Visiting the site, President Goodluck Jonathan vowed that Nigeria would overcome the brutal insurgency being waged by Boko Haram, blamed for killing thousands of people across the north and centre of the country since 2009.

“The issue of Boko Haram is quite an ugly history within this period of our own development,” Jonathan said. “But we will get over it. The issue of Boko Haram is temporary.”

The Islamists have carried out several previous attacks in and around the capital, including a 2011 car bombing at the UN headquarters in the city that killed at least 26 people.

The explosions left a hole roughly 1.2m deep and spread debris across the compound, witnesses said.

“I saw bodies taken away in open trucks,” said witness Yakubu Mohammed. “It is difficult to count them because the bodies were burnt and in pieces.”

A second witness, Suleiman Aminu, said he believed the initial blast came from a minibus parked near larger commuter vehicles, and that commuters who had queued up to board were the likely target.

Nyanya is a densely populated suburb of Abuja, filled with government and civil society workers who cannot afford the city’s exorbitant rents.

Boko Haram violence has cost more than 1 500 lives already this year, but most of the unrest has affected villages in the remote north-east.

In May, the military launched a massive offensive to crush the Islamist uprising and has described Boko Haram as being in disarray and on the defensive.

A major attack in the capital, just a few kilometres from the seat of government, will likely cast doubt on the success of that campaign.

Terminals have been among Boko Haram’s favoured targets, including multiple, co-ordinated bombings at a terminal in the northern city of

Kano last year that killed more than 40 people.

Jonathan, who is expected to face a tough re-election battle next year, has faced intense criticism over the continuing Boko Haram violence.

With much of the recent violence contained in the north-east, Jonathan had been able to claim that progress was being made in the battle against the Islamist rebels.

An escalation of violence in or near Abuja would pile further pressure on the embattled president.

Boko Haram’s leader, Abubakar Shekau, who has been declared a global terrorist by the US, vowed in a recent video message to widen the group’s violence outside its north-eastern stronghold.

Last week, Boko Haram suspects detained at the State Security Service headquarters in Abuja, next door to the residence and office of Jonathan, staged a failed jailbreak in which it is suspected that they had outside help. The agency said 21 detainees were shot and killed and two agents wounded in a shoot-out that lasted more than two hours.

The militants are blamed for attacks in north-east Nigeria that have killed more than 64 people in the past week, including eight teachers living at a boarding school that had been closed because of frequent attacks on schools in which hundreds of pupils have died.

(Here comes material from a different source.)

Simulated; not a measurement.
{"formula": "Zr3Au4Sn4", "space_group": "I-42m", "property": "Mössbauer parameters", "of": {"nucleus": "119Sn"}, "method": {"name": "r²SCAN", "program": "dft", "known_error": "In our tests its isomer shifts missed 27 measured ones by 0.12 mm/s on average, and its splittings were typically a quarter off, and too large for tin(II)."}, "notes": ["The parameters are for atoms at rest. Velocities are for the γ ray of 23.87 keV. The splitting has the sign of eQVzz, for the excited level's tabulated quadrupole moment Q of −132 mb (Stone, IAEA, INDC(NDS)-0833, 2021). A site's number counts its element's sites in the structure's order.", "The isomer shift is against CaSnO₃ or SnO₂, from the density at the nucleus by a straight line that is fitted to the measured shifts of 27 sites. How well it ranks similar crystals hasn't been tested.", "Spin–orbit coupling is left out, which can move the gradients at and beside Au and Sn. In our tests it moved some heavy elements' by next to nothing, and Bi's in Bi₂Se₃ by over half.", "The remaining notes are on the crystal's structure and ground state.", "In an intermetallic compound, boride, carbide or silicide of a transition metal, the gap in r²SCAN can be too wide as well as too narrow."], "values": {"sites": {"Sn1": {"isomer_shift_mm_per_s": 1.7, "quadrupole_splitting_mm_per_s": -0.99, "Vzz_1e21_V_per_m2": 12.0, "asymmetry": 0.02, "Vzz_axis": "at right angles to c"}, "Sn2": {"isomer_shift_mm_per_s": 1.7, "quadrupole_splitting_mm_per_s": 0.98, "Vzz_1e21_V_per_m2": -11.0, "asymmetry": 0.65, "Vzz_axis": "at right angles to c"}}, "mean_isomer_shift_mm_per_s": 1.7}, "structure": {"cell": {"a": 6.448, "c": 12.866}, "sites": [["Zr", "2a", 0, 0, 0], ["Zr", "4d", 0, 0.5, 0.25], ["Au", "8i", 0.2394, 0.2394, 0.1274], ["Sn", "4c", 0, 0.5, 0], ["Sn", "4e", 0, 0, 0.2651]], "relaxed_in": "r²SCAN", "starting_structure": "a calculated one from the Open Quantum Materials Database"}, "ground_state": {"method": "r²SCAN", "program": "dft", "energy_above_hull_meV_per_atom": 0, "magnetic_order": "none"}, "notes_on_the_results": {"notes": ["By Löwdin's projections, Sn1's valence shell holds 1.51 s and 3.15 p electrons, of which the p orbital along the axis of Vzz holds 0.96 electrons, and the two across it 1.10 each on average; Sn2's valence shell holds 1.50 s and 3.15 p electrons, of which the p orbital along the axis of Vzz holds 1.14 electrons, and the two across it 1.00 each on average. These counts move charge from anions to cations, so they compare only between sites with like neighbours, and to about 0.03 electron. In our tests an imbalance of under 0.2 electron followed the gradient poorly. In a few test crystals an s electron was worth about +3.6 mm/s of shift, and a p electron −0.4."]}, "run_times": {"this_property": ["r²SCAN single point with electric field gradients (11 atoms, 147 k-points): 15 s on 4 vCPUs (AMD EPYC).", "r²SCAN single point (11 atoms, 147 k-points): 20 s on 4 vCPUs (AMD EPYC).", "Together these used 2.3 vCPU-minutes."]}}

Jonathan said the latest presumed Boko Haram attack and others like it were “unnecessary distractions that are pushing us backwards.”

Nigeria is Africa top oil producer and largest economy, but more than 80 percent of its 170 million people live on less than $2 (R21) per day.

Analysts say that the Boko Haram unrest has partly stalled economic growth and scared away potential investors.

“The government is doing everything to make sure that we move our country forward,” Jonathan said.

l Last night the South African government sent its condolences to the people of Nigeria.

“The South African government reiterates its condemnation of all forms and manner of terrorism. South Africa believes that terrorism, in any form and from whichever quarter, cannot be condoned,” a statement by the Department of International Relations and Co-operation said.